The Land/Non-Land Balance
The general rule of thumb: your deck should be 40% lands. For a 60-card deck, that means 24 cards should be land cards. However, this is only a recommendation; a typical range is more like 18-30, for reasons I discuss below. Other types of decks (those that feature gimmicky cards like treasure hunt) may have 80% or more lands, but I will omit niche strategies from the discussion.
The number of lands depends on your deck strategy and mana curve.
- Aggressive decks typically have a lower mana curve (more low-cost spells) and fewer lands (18-22). The point with them is to hit hard and fast before your opponent can set up defenses; in that case, you need fewer lands (and want more spells) to increase the possibility of drawing playable cards early.
- Control and midrange decks tend to run more in the 22-26 land range, with a typical mana curve.
- Stompy or landfall decks may hit 26-30 lands, as they have a higher mana curve (more high-cost spells) or require lands (in a landfall deck) to execute their strategy.
What's right for your deck? It depends. While impossible to be prescriptive for every scenario, if you have no idea what to do, I recommend you put 22 lands in an aggro deck, 24 in a control or midrange deck, and 26 in a stompy or landfall deck. If you're new to Magic or don't know how to classify the deck you have, run with 24 lands.
The only way to verify the balance? Playtest your deck. A lot. Look for trends: do you have too many land cards in most games? Too few? Just right? This will tell you how you need to adjust the balance, if at all. The key here is trends: every deck has that game where you experience mana flood (too many lands) or mana screw (too few). But if you play 10 games and you have too few lands in 8 of them, you can bet that you need to re-balance your deck by adding a few land cards (or cards that let you fetch lands).
Of course, you can run fewer lands if you include spells that let you fetch lands (search for them in your deck).
Types of Land
In addition to land/non-land balance, multi-colored decks must consider the types of land to include. For mono-colored decks, this is easy. You can use just one type of basic land card and be done. For multi-colored decks, it gets trickier. We'll go with two colors (white/green) for example purposes.
Let's say you have a white/green deck, and decided on 24 lands. How many should produce white mana? Green? This comes down to your card selection on the non-land side. One easy way to do this is count the white mana symbols in all the non-land cards in your deck. Now count the green. Add those totals and figure out the percentage of white to green, then put in lands accordingly. If your 36 non-land cards have a total of 20 white mana symbols and 30 green, your land base should be 20/50=40% white and 30/50=60% green. Once that is determined, you have to figure out how to make that happen. There are a few options:
- The easiest (but not necessarily best) way: use only basic lands. Put 10 plains and 14 forests in your deck and call it a day. This is easy (and cheap) but inflexible—for example, if you have all white cards in your hand but only green lands, you are out of luck.
- You could use some dual-colored lands (those capable of producing white or green mana), like the two examples below. These give flexibility but often come into play tapped, slowing down your deck.
- You could use fetch lands (lands that let you find the type you need), like Evolving Wilds (below). This is flexible but slow, too. Cards like this can be useful in 3- and 4-colored decks, giving you access to the type you need.
Choosing the right balance (and types) of lands is part art, part science. The basics above are a starting point, but the ultimate answer comes through playtesting.

++++++

**Exercise requirements**. According to the text on balancing lands in a Magic deck, how many lands should someone who is new to the game run?

++++++

Relaxed structures from a DFT study of a free-standing (011) film of 16 cation layers cut from polar orthorhombic (Pca21) HfO2; polar axis c, bare, faces named by its polarization as cut

They can include metastable forms, forms that only their symmetry keeps from distorting, and reference structures, such as a clean host or a free molecule. Many lattices were held, and may come from another functional. Learned potentials proposed many of the starting structures, and made any amorphous part.

A film (32 Hf and 64 O atoms), relaxed in r2SCAN+rVV10:
96
Lattice="5.2247 0 0 0 7.1084 0 0 0 41.7" pbc="T T F"
O 3.889 1.527 6.999
O 3.889 5.081 6.999
O 1.459 1.527 7.064
O 1.459 5.081 7.064
Hf 2.746 3.304 7.398
Hf 2.746 6.858 7.398
Hf 0.071 1.527 8.529
Hf 0.071 5.081 8.529
O 4.174 3.304 8.806
O 4.174 6.858 8.806
O 1.458 3.303 8.947
O 1.458 6.857 8.947
O 0.395 1.526 10.668
O 0.395 5.081 10.668
O 2.91 1.526 10.803
O 2.91 5.08 10.803
Hf 1.875 3.303 11.02
Hf 1.875 6.858 11.02
Hf 4.38 1.526 12.302
Hf 4.38 5.08 12.302
O 3.334 3.303 12.526
O 3.334 6.857 12.526
O 0.625 3.303 12.617
O 0.625 6.857 12.617
O 4.86 1.526 14.37
O 4.86 5.08 14.37
O 2.163 1.525 14.475
O 2.163 5.08 14.475
Hf 1.131 3.302 14.67
Hf 1.131 6.857 14.67
Hf 3.63 1.525 16.004
Hf 3.63 5.079 16.004
O 2.593 3.302 16.202
O 2.593 6.857 16.202
O 5.122 3.302 16.292
O 5.122 6.856 16.292
O 1.463 1.524 18.147
O 4.155 1.525 18.052
O 1.463 5.078 18.147
O 4.155 5.079 18.052
Hf 0.43 3.301 18.335
Hf 0.43 6.856 18.335
Hf 2.929 1.524 19.685
Hf 2.929 5.078 19.685
O 1.894 3.301 19.874
O 1.894 6.855 19.874
O 4.427 3.301 19.967
O 4.427 6.855 19.967
O 3.46 1.524 21.729
O 3.46 5.078 21.729
O 0.768 1.523 21.82
O 0.768 5.077 21.82
Hf 4.957 3.3 22.011
Hf 4.957 6.855 22.011
Hf 2.23 1.523 23.358
Hf 2.23 5.077 23.358
O 1.196 3.3 23.548
O 1.196 6.855 23.548
O 3.728 3.3 23.644
O 3.728 6.854 23.644
O 2.752 1.523 25.405
O 2.752 5.077 25.405
O 0.056 1.522 25.496
O 0.056 5.076 25.496
Hf 4.243 3.299 25.695
Hf 4.243 6.853 25.695
Hf 1.518 1.522 27.027
Hf 1.518 5.076 27.027
O 0.484 3.299 27.222
O 0.484 6.853 27.222
O 3.011 3.299 27.328
O 3.011 6.853 27.328
O 2.017 1.522 29.082
O 2.017 5.077 29.082
O 4.532 1.522 29.173
O 4.532 5.076 29.173
Hf 3.487 3.299 29.398
Hf 3.487 6.853 29.398
Hf 0.767 1.521 30.679
Hf 0.767 5.076 30.679
O 4.956 3.299 30.896
O 4.956 6.853 30.896
O 2.247 3.299 31.031
O 2.247 6.853 31.031
O 1.184 1.522 32.753
O 1.184 5.076 32.753
O 3.693 1.522 32.894
O 3.693 5.076 32.894
Hf 2.572 3.299 33.17
Hf 2.572 6.853 33.17
Hf 5.122 1.522 34.302
Hf 5.122 5.076 34.302
O 1.185 3.299 34.636
O 1.185 6.853 34.636
O 3.979 3.299 34.701
O 3.979 6.853 34.701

++++++

**Exercise response**. 24 lands.